The government also claims, with more justification, that the information is required to help identify attempts to evade sanctions or the disclosure requirements placed on companies owning UK land and property contained in the Economic Crime (Transparency and Enforcement) Act 2022. There is also a suitably nebulous provision that the information is additionally required for “wider national security and macroeconomic purposes”. 

A “level-up” for transparency but a “level-down” for privacy; why those with interests in land should be concerned 

Those operating in the real estate sector may have a number of concerns with these disclosure requirements. The chief concern will be the obligation to disclose commercially sensitive information. Currently, developers who have entered into a contractual arrangement such as a right of pre-emption, option or conditional contract, will almost invariably choose to protect their interest at the Land Registry by means which are intended to keep commercially sensitive information private. The draft bill doesn’t specify whether commercially sensitive details will be exempt from the provision of information regulations though it seems unlikely given the extensive list of information that could be required to be provided under the awaited regulations. 

Furthermore, most of the important detail will be set out in secondary legislation which means it is vulnerable to a lack of parliamentary scrutiny. We don’t yet know, for example, how the information will be required to be provided, by whom and under what circumstances. In their 2020 consultation, “Transparency and competition: a call for evidence on data on land control” (on which evidence the government has never responded) the government proposed that parties to contractual control interests would not be able to protect their interest at the Land Registry until the required information has been supplied.
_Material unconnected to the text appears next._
Calculated properties

formula  case  theory  remark  ΔE_bulk of the parent phase relative to the m-phase (P21/c) [meV per cation]
free-standing (001) slab of polar orthorhombic (Pca21) HfO₂ with 6 cation layers  polar axis along c, uptake of 2 HF per face per 26 Å² cell, face polarity as cut  LDA on r²SCAN+rVV10 geometries  not checked against measurements  48.6
a free-standing (011) film of 4 cation layers cut from polar orthorhombic (Pca21) ZrO2  polar axis c, 1×2 cell, with 1 × (O²⁻ added on the positive face and O²⁻ taken off on the negative face) per 76 Å² cell, faces named by its polarization as cut  r²SCAN on r²SCAN+rVV10 geometries  not checked against measurements  50.0
freestanding (112)-oriented tetragonal Hf₀.₅Zr₀.₅O₂ (P42/nmc) thin film with a thickness of 8 cation layers  indexed on a 3.6 × 3.6 × 5.2 Å cell, Hf and Zr in alternate planes, in-plane lattice relaxed, with areas as cut, bare  LDA on r²SCAN+rVV10 geometries  not checked against measurements  84.7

Not only that, but the government also invited views on making the notice mandatory in certain cases and requiring corporate beneficiaries to certify in the annual accounts that all relevant interests are the subject of an agreed notice. It may be then, that the government is veering towards blanket provisions requiring all those with contractual control interests in land to provide extensive information, rather than just targeting selected persons. 

We don’t yet know exactly what the government intends to do with the information once it has it. Worryingly, the Bill provides for the information to be published but does not specify what information will be published and where. The 2020 consultation proposed publishing a “contractual controls interests dataset” which will supposedly “allow the public to easily understand what land is subject to a contractual control, who is the beneficiary of that control and on what terms control is exercised”. It’s not clear whether that is still the intention or indeed what the benefit of such a register would be. 

Costs and consequences

The proposed bill also requires anyone providing this information to pay a fee to the Land Registry to cover the cost of doing so. Again, we will have to wait to understand how this will work in practice: regulations will tell us who will be required to provide the information and therefore pay the fee (the landowner?) and how much they will be required to pay. It is an odd idea that the Land Registry will charge an unsolicited fee to an unsuspecting recipient of an information request.

Finally, non-compliance with the provision of information requirements will be a criminal offence; anyone who fails to comply may face a fine or imprisonment.

Conclusion

It is impossible to assess the full extent of the requirements before seeing the regulations, but the bill, if passed as it stands, would impose these requirements not just on those at whom the provisions are professed to be targeted, but all businesses and individual who may legitimately want to keep commercial and family arrangements private and confidential.